While I didn't see this episode in question featured on Tyra Banks' talk show recently(thank goodness), I did find a clip and commetary regarding the themed What Is Good Hair? The woman who opined that her relaxed hair had a "white girl flow" was an ignoramus and I feel sorry of her ilk, because they're obviously grappling with coming to terms with loving and living for themselves and quite frankly, I don't want or desire to have a "white girl flow" thank you very much, and KUDOS to the loc'ed woman in pink! I also feel bad for and am amused by Black women who think wearing your hair loc'ed or natural doesn't translate to the corporate/working world successfully and that it's inappropriate. Many of the Black women I work with are loc'd and natural. Their hair is braided, puffed, worn in buns, and curly. The textures are different, the styles are well-maintained and we are glorious. My hair is hot. I take good care of it. It's clean, and I keep it neatly done in all its grand kinkiness. Natural hair is just as versatile as relaxed or weaved hair.

We need to figure out how to get over it and learn how to care for our natural hair (whether you choose to straigten it or not). At the end of the day, having "good hair" is the least of our worries as Black women. Please yourselves and stop trying to feed into the B.S. and flagrant smear campaign against us, telling us our beauty isn't universal, multi-faceted, and vast... straight and nappy. Give it up! Because if we don't start accepting who we are, the others are going to continue to dictate (successfully) how we should look, and they're going to continue to tack on prerequisites when describing Black beauty, telling you that you aren't bad looking for a "DARK girl" or "She's pretty for a BLACK girl"also, "I'd date a black woman if she looked like Halle, Alicia, or Beyonce" ... as well as my personal favorite (usually from my own),

"Your hair is so cute! Even though it's natural, it's not all nappy and matted. It looks soooo cute!"

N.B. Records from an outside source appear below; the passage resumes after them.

Relaxed structures from a DFT study of interstitial H at the I2 stacking fault on (0001) in ZnO (P63mc)

They can include metastable forms and reference structures, such as a clean host or a free molecule. Learned potentials proposed many of the starting structures, and made any amorphous part.

A guest at one site (HO120Zn120, charge +1), relaxed in r2SCAN:
241
Lattice="9.7068 -5.6042 0 0 11.2085 0 -1.6178 -0.934 26.0828" pbc="T T T"
O 4.846 -2.808 1.966
O 8.077 -2.804 1.965
O -0.013 -0.007 1.962
O 3.227 -0.003 1.977
O 6.465 0 1.968
O 1.611 2.797 1.977
O 4.844 2.798 1.98
O 8.079 2.798 1.971
O -0.009 5.601 1.966
O 3.233 5.6 1.968
O 6.463 5.599 1.971
O 1.61 8.397 1.965
Zn 6.462 -3.742 2.584
Zn 1.604 -0.942 2.572
Zn 4.852 -0.94 2.575
Zn 8.081 -0.937 2.583
Zn -0.015 1.861 2.572
Zn 3.228 1.864 2.595
Zn 6.465 1.864 2.591
Zn 1.611 4.673 2.575
Zn 4.847 4.668 2.591
Zn 8.079 4.665 2.588
Zn -0.01 7.468 2.584
Zn 3.228 7.468 2.583
O 6.459 -3.746 4.569
O 1.595 -0.948 4.556
O 4.855 -0.944 4.56
O 8.078 -0.937 4.568
O -0.024 1.856 4.556
O 3.221 1.861 4.592
O 6.46 1.864 4.58
O 1.609 4.678 4.56
O 4.844 4.664 4.58
O 8.075 4.663 4.574
O -0.015 7.468 4.569
O 3.226 7.465 4.568
Zn 3.223 -0.035 5.141
Zn 1.581 2.81 5.141
Zn 4.843 -2.81 5.179
Zn 8.073 -2.805 5.176
Zn -0.013 -0.007 5.181
Zn 6.463 -0.006 5.188
Zn 4.849 2.8 5.183
Zn 8.081 2.798 5.189
Zn -0.013 5.6 5.179
Zn 3.226 5.601 5.188
Zn 6.463 5.6 5.189
Zn 1.607 8.395 5.176
O 3.217 -0.051 7.134
O 1.564 2.812 7.134
O 4.841 -2.807 7.165
O 8.069 -2.798 7.161
O -0.011 -0.006 7.17
O 6.458 0.005 7.179
O 4.822 2.785 7.196
O 8.076 2.798 7.18
O -0.011 5.596 7.165
O 3.233 5.591 7.179
O 6.46 5.597 7.18
O 1.611 8.388 7.161
Zn 3.165 1.828 7.573
Zn 6.457 -3.735 7.772
Zn 1.595 -0.96 7.779
Zn 4.846 -0.944 7.779
Zn 8.079 -0.935 7.785
Zn -0.035 1.862 7.779
Zn 6.46 1.867 7.786
Zn 1.605 4.67 7.779
Zn 4.847 4.662 7.786
Zn 8.081 4.666 7.789
Zn -0.006 7.461 7.772
Zn 3.229 7.465 7.785
O 3.02 1.745 9.649
O 6.473 -3.691 9.758
O 1.592 -0.959 9.765
O 4.857 -0.917 9.767
O 8.095 -0.915 9.769
O -0.036 1.859 9.765
O 6.517 1.879 9.788
H 3.841 2.221 9.813
O 1.634 4.666 9.767
O 4.885 4.705 9.788
O 8.079 4.665 9.78
O 0.04 7.453 9.758
O 3.254 7.469 9.769
Zn 4.853 -2.791 10.41
Zn 8.081 -2.771 10.413
Zn 3.213 -0.127 10.44
Zn -0.004 -0.001 10.411
Zn 6.477 -0.007 10.418
Zn 1.495 2.848 10.44
Zn 8.204 2.805 10.413
Zn 0.009 5.6 10.41
Zn 3.232 5.614 10.418
Zn 6.53 5.703 10.413
Zn 1.641 8.385 10.413
Zn 5.428 3.134 10.688
O 4.867 -2.791 12.387
O 8.104 -2.79 12.389
O 0.013 0.008 12.387
O 3.25 0.014 12.389
O 6.484 0.012 12.389
O 1.636 2.809 12.389
O 8.102 2.815 12.391
O 0.016 5.611 12.387
O 3.252 5.61 12.389
O 6.488 5.61 12.391
O 1.635 8.414 12.389
O 4.903 2.831 12.472
Zn 8.113 -4.651 13.043
Zn 3.251 -1.866 13.049
Zn 6.484 -1.86 13.04
Zn 1.626 0.939 13.044
Zn 8.106 0.938 13.039
Zn 0.009 3.75 13.049
Zn 1.631 6.546 13.04
Zn 4.864 6.552 13.039
Zn 0.028 9.352 13.044
Zn 4.872 0.924 13.054
Zn 3.235 3.758 13.054
Zn 6.56 3.788 13.151
O 8.103 -4.662 15.012
O 3.249 -1.86 15.013
O 6.483 -1.861 15.01
O 1.63 0.942 15.01
O 4.865 0.941 15.018
O 8.1 0.943 15.009
O 0.013 3.744 15.013
O 3.247 3.743 15.018
O 1.63 6.546 15.01
O 4.866 6.544 15.009
O 0.013 9.349 15.012
O 6.495 3.75 15.079
Zn 6.483 -3.728 15.658
Zn 1.633 -0.926 15.661
Zn 4.867 -0.93 15.663
Zn 8.1 -0.926 15.658
Zn 0.014 1.878 15.661
Zn 3.246 1.875 15.664
Zn 6.484 1.862 15.677
Zn 1.628 4.681 15.663
Zn 4.854 4.685 15.677
Zn 8.126 4.692 15.691
Zn 0.012 7.479 15.658
Zn 3.247 7.479 15.658
O 6.48 -3.73 17.625
O 1.627 -0.929 17.626
O 4.862 -0.929 17.627
O 8.098 -0.928 17.624
O 0.009 1.874 17.626
O 3.243 1.873 17.628
O 6.48 1.871 17.638
O 1.626 4.676 17.627
O 4.859 4.677 17.638
O 8.104 4.679 17.649
O 0.009 7.478 17.625
O 3.244 7.478 17.624
Zn 8.098 -4.657 18.276
Zn 3.244 -1.863 18.268
Zn 6.48 -1.862 18.267
Zn 1.625 0.939 18.269
Zn 4.859 0.938 18.272
Zn 8.101 0.938 18.271
Zn 0.008 3.742 18.268
Zn 3.241 3.74 18.272
Zn 6.48 3.742 18.27
Zn 1.627 6.544 18.267
Zn 4.862 6.548 18.271
Zn 0.015 9.342 18.276
O 8.094 -4.665 20.243
O 3.24 -1.865 20.237
O 6.476 -1.865 20.237
O 1.622 0.937 20.238
O 4.857 0.937 20.24
O 8.095 0.936 20.239
O 0.005 3.739 20.237
O 3.239 3.739 20.24
O 6.476 3.74 20.24
O 1.623 6.541 20.237
O 4.858 6.543 20.239
O 0.007 9.343 20.243
Zn 6.475 -3.732 20.874
Zn 1.624 -0.93 20.875
Zn 4.858 -0.932 20.873
Zn 8.094 -0.932 20.872
Zn 0.006 1.872 20.875
Zn 3.239 1.871 20.874
Zn 6.476 1.871 20.871
Zn 1.621 4.674 20.873
Zn 4.857 4.674 20.871
Zn 8.094 4.674 20.873
Zn 0.005 7.474 20.874
Zn 3.239 7.476 20.872
O 6.471 -3.735 22.847
O 1.619 -0.932 22.848
O 4.853 -0.933 22.846
O 8.09 -0.934 22.845
O 0.001 1.869 22.848
O 3.235 1.868 22.847
O 6.47 1.868 22.844
O 1.618 4.67 22.846
O 4.852 4.671 22.844
O 8.089 4.671 22.847
O 0 7.473 22.847
O 3.236 7.474 22.845
Zn 8.09 -4.669 23.473
Zn 3.236 -1.867 23.475
Zn 6.471 -1.867 23.472
Zn 1.618 0.935 23.478
Zn 4.853 0.935 23.474
Zn 8.088 0.935 23.471
Zn 0 3.737 23.475
Zn 3.236 3.736 23.474
Zn 6.47 3.736 23.47
Zn 1.618 6.538 23.472
Zn 4.853 6.538 23.471
Zn 0.001 9.341 23.473
O 6.466 -1.869 25.448
O 8.083 0.933 25.448
O 6.465 3.733 25.447
O 1.614 6.535 25.448
O 4.849 6.535 25.448
O 8.086 -4.67 25.451
O 3.231 -1.869 25.453
O 1.615 0.933 25.455
O 4.848 0.934 25.451
O -0.004 3.734 25.453
O 3.232 3.732 25.451
O -0.002 9.339 25.451
Zn 6.465 -3.737 26.067
Zn 1.614 -0.935 26.075
Zn 4.85 -0.934 26.07
Zn 8.084 -0.935 26.068
Zn -0.003 1.866 26.075
Zn 3.232 1.867 26.079
Zn 6.466 1.867 26.072
Zn 1.616 4.668 26.07
Zn 4.849 4.667 26.072
Zn 8.083 4.667 26.064
Zn -0.004 7.468 26.067
Zn 3.232 7.469 26.068

A guest at one site (HO120Zn120, charge +1), relaxed in r2SCAN:
241
Lattice="9.7068 -5.6042 0 0 11.2085 0 -1.6178 -0.934 26.0828" pbc="T T T"
Zn 3.237 0.005 0.006
Zn 1.622 2.802 0.006
Zn 4.852 2.802 0.005
O -0.008 -0.003 1.949
O 6.48 -0.003 1.949
O 3.237 5.616 1.949
O 4.854 -2.808 1.951
O 8.084 -2.796 1.951
O 3.237 0.011 2.006
O 1.627 2.799 2.006
O 4.846 2.799 2.006
O 8.096 2.808 1.951
O -0.006 5.609 1.951
O 6.479 5.609 1.951
O 1.619 8.4 1.951
Zn 6.472 -3.735 2.573
Zn 1.599 -0.946 2.552
Zn 4.874 -0.946 2.552
Zn 8.094 -0.935 2.579
Zn -0.02 1.859 2.552
Zn 3.237 1.87 2.633
Zn 6.493 1.859 2.552
Zn 1.617 4.695 2.552
Zn 4.856 4.695 2.552
Zn 8.085 4.669 2.579
Zn 0.001 7.474 2.573
Zn 3.236 7.479 2.579
O 1.584 -0.955 4.54
O 4.889 -0.955 4.54
O -0.035 1.851 4.54
O 6.508 1.851 4.54
O 1.617 4.713 4.54
O 4.856 4.713 4.54
O 6.472 -3.735 4.555
O 8.099 -0.938 4.562
O 8.081 4.666 4.562
O 0.001 7.474 4.555
O 3.236 7.485 4.562
O 3.237 1.87 4.7
Zn 3.237 -0.122 5.084
Zn 1.511 2.866 5.084
Zn 4.961 2.866 5.084
Zn 4.861 -2.817 5.192
Zn 8.072 -2.798 5.192
Zn -0.013 -0.006 5.189
Zn 6.486 -0.006 5.189
Zn 8.108 2.806 5.192
Zn -0.01 5.62 5.192
Zn 3.236 5.622 5.189
Zn 6.483 5.62 5.193
Zn 1.612 8.391 5.192
Zn 3.236 1.869 6.966
O 3.236 -0.035 7.117
O 1.587 2.822 7.117
O 4.885 2.822 7.117
O 4.853 -2.801 7.17
O 8.089 -2.8 7.17
O 0.005 0.004 7.168
O 6.467 0.004 7.168
O 8.09 2.804 7.17
O 0 5.605 7.17
O 3.236 5.6 7.168
O 6.473 5.605 7.17
O 1.619 8.407 7.17
Zn 6.472 -3.735 7.801
Zn 1.611 -0.938 7.802
Zn 4.861 -0.938 7.802
Zn 8.088 -0.932 7.801
Zn -0.007 1.866 7.802
Zn 6.48 1.866 7.802
Zn 1.618 4.68 7.802
Zn 4.855 4.68 7.802
Zn 8.091 4.672 7.801
Zn 0.001 7.474 7.801
Zn 3.236 7.472 7.801
H 3.237 1.87 9.052
O 6.472 -3.735 9.775
O 1.619 -0.933 9.776
O 4.853 -0.933 9.776
O 8.088 -0.931 9.776
O 0.001 1.87 9.776
O 6.472 1.871 9.776
O 1.618 4.671 9.776
O 4.855 4.671 9.776
O 8.092 4.673 9.776
O 0.001 7.474 9.775
O 3.236 7.472 9.776
O 3.236 1.869 10.016
Zn 4.857 -2.814 10.421
Zn 8.077 -2.796 10.421
Zn -0.003 0 10.424
Zn 6.475 0 10.424
Zn 8.102 2.808 10.421
Zn -0.009 5.614 10.421
Zn 3.236 5.609 10.424
Zn 6.482 5.614 10.421
Zn 1.616 8.395 10.421
Zn 3.236 -0.127 10.505
Zn 1.507 2.868 10.505
Zn 4.966 2.868 10.506
O 4.853 -2.802 12.395
O 8.09 -2.799 12.395
O 0.004 0.003 12.396
O 3.237 -0.008 12.444
O 6.469 0.004 12.396
O 1.611 2.808 12.444
O 4.862 2.808 12.445
O 8.09 2.805 12.395
O -0.001 5.605 12.395
O 3.237 5.602 12.396
O 6.474 5.605 12.395
O 1.62 8.407 12.395
Zn 8.091 -4.666 13.043
Zn 6.47 -1.867 13.043
Zn 8.089 0.938 13.043
Zn 1.617 6.538 13.043
Zn 4.856 6.538 13.043
Zn 0.004 9.342 13.043
Zn 3.237 -1.891 13.071
Zn 1.611 0.931 13.07
Zn 4.863 0.931 13.07
Zn -0.02 3.75 13.071
Zn 3.237 3.747 13.07
Zn 6.493 3.75 13.072
O 8.091 -4.667 15.015
O 3.237 -1.873 15.035
O 6.47 -1.866 15.016
O 1.618 0.935 15.036
O 4.856 0.935 15.037
O 8.089 0.938 15.016
O -0.005 3.742 15.035
O 3.237 3.74 15.037
O 6.478 3.741 15.036
O 1.618 6.538 15.016
O 4.855 6.538 15.016
O 0.003 9.342 15.015
Zn 6.473 -3.734 15.658
Zn 1.618 -0.936 15.668
Zn 4.855 -0.936 15.668
Zn 8.081 -0.927 15.666
Zn -0.002 1.871 15.668
Zn 3.236 1.87 15.672
Zn 6.476 1.871 15.669
Zn 1.616 4.674 15.668
Zn 4.857 4.674 15.669
Zn 8.099 4.677 15.666
Zn 0.001 7.474 15.658
Zn 3.237 7.464 15.666
O 6.473 -3.734 17.629
O 1.619 -0.933 17.636
O 4.855 -0.933 17.637
O 8.088 -0.931 17.635
O 0 1.87 17.636
O 3.236 1.87 17.64
O 6.473 1.87 17.638
O 1.618 4.673 17.637
O 4.855 4.673 17.638
O 8.093 4.674 17.634
O 0.002 7.475 17.629
O 3.236 7.472 17.635
Zn 8.09 -4.667 18.269
Zn 3.236 -1.867 18.267
Zn 6.472 -1.868 18.269
Zn 1.618 0.935 18.27
Zn 4.855 0.935 18.269
Zn 8.092 0.937 18.268
Zn 0 3.738 18.267
Zn 3.236 3.738 18.269
Zn 6.475 3.739 18.268
Zn 1.617 6.541 18.269
Zn 4.856 6.541 18.268
Zn 0.002 9.341 18.268
O 8.092 -4.668 20.241
O 3.236 -1.865 20.241
O 6.472 -1.866 20.243
O 1.619 0.936 20.243
O 4.853 0.936 20.242
O 8.091 0.936 20.241
O 0.002 3.737 20.241
O 3.236 3.737 20.242
O 6.475 3.739 20.242
O 1.619 6.539 20.243
O 4.856 6.541 20.241
O 0.003 9.344 20.241
Zn 6.474 -3.735 20.867
Zn 1.619 -0.93 20.872
Zn 4.853 -0.931 20.869
Zn 8.092 -0.933 20.865
Zn 0.003 1.87 20.872
Zn 3.235 1.869 20.871
Zn 6.471 1.87 20.865
Zn 1.619 4.67 20.869
Zn 4.854 4.672 20.865
Zn 8.093 4.674 20.87
Zn 0.001 7.476 20.867
Zn 3.237 7.476 20.865
O 6.476 -3.737 22.844
O 1.619 -0.928 22.85
O 4.852 -0.931 22.848
O 8.094 -0.934 22.842
O 0.005 1.868 22.85
O 3.233 1.868 22.849
O 6.469 1.867 22.842
O 1.619 4.669 22.848
O 4.851 4.67 22.842
O 8.093 4.674 22.848
O 0.001 7.479 22.844
O 3.237 7.479 22.842
Zn 8.094 -4.666 23.471
Zn 3.234 -1.864 23.471
Zn 6.473 -1.866 23.454
Zn 1.619 0.936 23.482
Zn 4.851 0.938 23.47
Zn 8.09 0.936 23.456
Zn 0.001 3.734 23.471
Zn 3.237 3.734 23.47
Zn 6.472 3.738 23.454
Zn 1.619 6.541 23.454
Zn 4.854 6.54 23.456
Zn 0.005 9.345 23.471
O 6.472 -1.866 25.434
O 8.09 0.936 25.436
O 6.473 3.738 25.434
O 1.619 6.54 25.434
O 4.855 6.54 25.436
O 8.097 -4.663 25.455
O 3.229 -1.863 25.455
O 1.619 0.936 25.468
O 4.848 0.941 25.454
O 0 3.73 25.455
O 3.238 3.73 25.454
O 0.009 9.345 25.455
Zn 4.858 -0.934 26.049
Zn 1.619 4.676 26.049
Zn 8.087 4.67 26.049
Zn 6.469 -3.731 26.051
Zn 8.086 -0.931 26.051
Zn 6.476 1.873 26.051
Zn 4.859 4.674 26.051
Zn 0.002 7.469 26.051
Zn 3.236 7.469 26.051

A guest at one site (HO120Zn120, charge +1), relaxed in r2SCAN:
241
Lattice="9.7068 -5.6042 0 0 11.2085 0 -1.6178 -0.934 26.0828" pbc="T T T"
Zn 4.855 -2.798 0
Zn 8.092 -2.8 -0.002
Zn 0.003 0.004 0.003
Zn 3.237 0.004 0.003
Zn 6.472 0.003 -0.001
Zn 1.619 2.805 0
Zn 8.091 2.805 -0.002
Zn 0.003 5.608 -0.002
Zn 6.473 5.608 -0.001
Zn 1.62 8.411 0.001
O 4.855 -2.805 1.976
O 8.094 -2.807 1.974
O 0.003 -0.003 1.98
O 3.237 -0.003 1.979
O 6.473 -0.005 1.975
O 1.62 2.798 1.977
O 4.853 2.798 1.973
O 8.091 2.799 1.975
O 0.003 5.601 1.974
O 3.236 5.601 1.972
O 6.473 5.6 1.975
O 1.62 8.406 1.977
Zn 6.475 -3.739 2.592
Zn 1.62 -0.937 2.604
Zn 4.855 -0.937 2.599
Zn 8.093 -0.938 2.592
Zn 0.003 1.865 2.602
Zn 3.237 1.865 2.601
Zn 6.472 1.865 2.591
Zn 1.62 4.667 2.597
Zn 4.853 4.666 2.592
Zn 8.091 4.667 2.598
Zn 0.003 7.469 2.594
Zn 3.237 7.468 2.594
O 6.476 -3.745 4.571
O 1.62 -0.943 4.587
O 4.855 -0.944 4.581
O 8.095 -0.945 4.572
O 0.003 1.858 4.584
O 3.237 1.858 4.584
O 6.47 1.859 4.57
O 1.62 4.66 4.578
O 4.852 4.659 4.572
O 8.092 4.66 4.58
O 0.004 7.462 4.574
O 3.236 7.462 4.574
Zn 4.856 -2.817 5.185
Zn 8.09 -2.81 5.194
Zn 0 -0.009 5.199
Zn 3.24 -0.009 5.199
Zn 6.479 -0.008 5.183
Zn 1.62 2.795 5.198
Zn 4.857 2.794 5.193
Zn 8.091 2.787 5.184
Zn 0.002 5.595 5.192
Zn 3.238 5.595 5.193
Zn 6.468 5.596 5.182
Zn 1.62 8.394 5.194
O 4.858 -2.83 7.167
O 8.09 -2.817 7.179
O -0.005 -0.017 7.191
O 3.244 -0.016 7.191
O 6.485 -0.014 7.165
O 1.62 2.791 7.187
O 4.856 2.788 7.178
O 8.089 2.774 7.167
O 0.002 5.592 7.176
O 3.237 5.592 7.176
O 6.461 5.59 7.164
O 1.62 8.389 7.18
Zn 6.475 -3.757 7.791
Zn 1.62 -0.954 7.779
Zn 4.878 -0.963 7.756
Zn 8.095 -0.948 7.794
Zn 6.471 1.847 7.791
Zn -0.001 1.858 7.786
Zn 3.241 1.859 7.786
Zn 8.068 4.641 7.756
Zn 1.62 4.667 7.786
Zn 4.851 4.656 7.794
Zn 0 7.457 7.794
Zn 3.24 7.457 7.794
O 4.904 -0.984 9.743
O 8.042 4.62 9.743
O 6.488 -3.768 9.775
O 8.106 -0.956 9.779
O 1.62 -0.943 9.78
O 0.011 1.846 9.786
O 3.229 1.846 9.786
O 6.459 1.836 9.775
O 4.841 4.648 9.779
O 1.62 4.672 9.778
O 0 7.462 9.781
O 3.24 7.462 9.781
Zn -0.065 -0.054 10.284
Zn 3.304 -0.054 10.284
Zn 4.872 -2.839 10.397
Zn 8.091 -2.82 10.4
Zn 6.491 -0.026 10.403
Zn 1.62 2.824 10.35
Zn 4.856 2.784 10.4
Zn 8.074 2.765 10.397
Zn -0.001 5.599 10.407
Zn 3.24 5.599 10.407
Zn 6.455 5.578 10.403
Zn 1.62 8.389 10.398
O -0.052 -0.053 12.321
O 3.291 -0.053 12.321
O 4.868 -2.829 12.384
O 8.097 -2.821 12.388
O 6.475 -0.022 12.39
Zn 1.619 0.811 12.37
O 1.62 2.731 12.414
O 4.849 2.783 12.388
O 8.078 2.775 12.384
O 0.01 5.576 12.394
O 3.229 5.576 12.394
O 6.471 5.582 12.39
O 1.62 8.394 12.387
Zn 8.075 -4.68 13.02
Zn 3.253 -1.914 13.009
Zn 6.477 -1.887 13.023
Zn 4.872 0.924 13.02
Zn 8.095 0.908 13.018
Zn -0.008 3.717 13.028
Zn 3.247 3.717 13.029
Zn 6.469 3.717 13.023
Zn 1.62 6.523 13.026
Zn 4.852 6.513 13.018
Zn -0.013 9.295 13.009
H 1.621 1.483 14.316
O 8.083 -4.661 15.002
O 6.48 -1.858 15.005
O 3.239 -1.837 14.987
O 4.863 0.943 15.002
O 8.101 0.951 14.998
O 0.003 3.749 15.01
O 3.237 3.749 15.01
O 6.467 3.746 15.005
O 1.62 6.554 15.006
O 4.845 6.556 14.998
O 0.001 9.372 14.987
O 1.62 1.066 15.191
Zn 6.452 -3.724 15.646
Zn 1.62 -0.965 15.633
Zn 8.085 -0.905 15.648
Zn 6.494 1.88 15.646
Zn 4.861 4.7 15.648
Zn 0.005 7.492 15.642
Zn 3.234 7.492 15.642
Zn 4.867 -0.926 15.65
Zn 1.62 4.691 15.658
Zn 8.079 4.678 15.65
Zn -0.155 1.958 15.77
Zn 3.394 1.959 15.771
O 6.472 -3.72 17.615
O 1.62 -0.891 17.587
O 4.857 -0.915 17.617
O 8.093 -0.913 17.618
O 6.474 1.884 17.615
O 1.62 4.69 17.626
O 4.853 4.692 17.618
O 8.089 4.689 17.617
O 0.005 7.502 17.61
O 3.235 7.502 17.61
O -0.017 1.894 17.692
O 3.256 1.894 17.692
Zn 8.063 -4.667 18.299
Zn 6.476 -1.852 18.263
Zn 3.233 -1.84 18.258
Zn 4.883 0.937 18.299
Zn 1.62 0.959 18.287
Zn 8.098 0.959 18.261
Zn 0.001 3.781 18.299
Zn 3.239 3.781 18.299
Zn 6.47 3.752 18.262
Zn 1.62 6.565 18.259
Zn 4.849 6.563 18.261
Zn 0.006 9.369 18.258
O 6.473 -1.853 20.23
O 3.234 -1.849 20.224
O 1.62 0.95 20.247
O 8.093 0.952 20.228
O 6.474 3.751 20.23
O 1.62 6.556 20.226
O 4.854 6.556 20.228
O 0.006 9.359 20.223
O 8.085 -4.658 20.256
O 4.862 0.946 20.256
O 0.002 3.759 20.257
O 3.238 3.759 20.257
Zn 6.467 -3.718 20.882
Zn 1.62 -0.92 20.881
Zn 4.854 -0.927 20.88
Zn 8.084 -0.913 20.881
Zn -0.001 1.885 20.882
Zn 3.24 1.885 20.882
Zn 6.48 1.887 20.882
Zn 1.62 4.696 20.889
Zn 4.863 4.692 20.881
Zn 8.093 4.677 20.88
Zn 0.004 7.491 20.87
Zn 3.236 7.491 20.87
O 6.471 -3.726 22.849
O 1.619 -0.926 22.847
O 4.854 -0.927 22.847
O 8.088 -0.922 22.848
O 6.475 1.879 22.849
O 4.858 4.682 22.849
O 8.092 4.677 22.847
O 0.003 7.484 22.839
O 3.237 7.484 22.839
O 0.001 1.878 22.85
O 3.238 1.878 22.851
O 1.62 4.683 22.855
Zn 8.09 -4.662 23.48
Zn 3.237 -1.859 23.483
Zn 6.473 -1.858 23.484
Zn 1.619 0.943 23.482
Zn 4.857 0.942 23.48
Zn 8.094 0.946 23.482
Zn 0 3.746 23.481
Zn 3.239 3.747 23.481
Zn 6.474 3.746 23.485
Zn 4.852 6.55 23.482
Zn 1.62 6.553 23.482
Zn 0.002 9.349 23.484
O 8.091 -4.668 25.453
O 3.236 -1.865 25.454
O 6.473 -1.865 25.456
O 1.619 0.936 25.455
O 4.856 0.937 25.453
O 8.093 0.938 25.454
O 0.001 3.738 25.453
O 3.238 3.74 25.454
O 6.474 3.74 25.456
O 1.619 6.544 25.453
O 4.854 6.542 25.454
O 0.002 9.344 25.455
Zn 3.237 1.871 26.079
Zn 1.619 4.674 26.078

and foolishness of the like. My older sister, who has a relaxer, has always kept her beautifully coiffed hair short. And it suits her wonderfully! I couldn't imagine it any other way. In the past, she has heard some backhanded comments from other Black women, who aren't confident enough to wear there hair short, so they made stupid remarks about sporting short or closely cropped hair. If you want to wear your hair a specific way, do it without apology or explanation because at the end of the day, when European and White-American women are bleaching the hell out of their hair, they aren't giving a DAMN What WE or their folks think, they're solely doing what pleases THEM and theirs. Just let it GO ladies!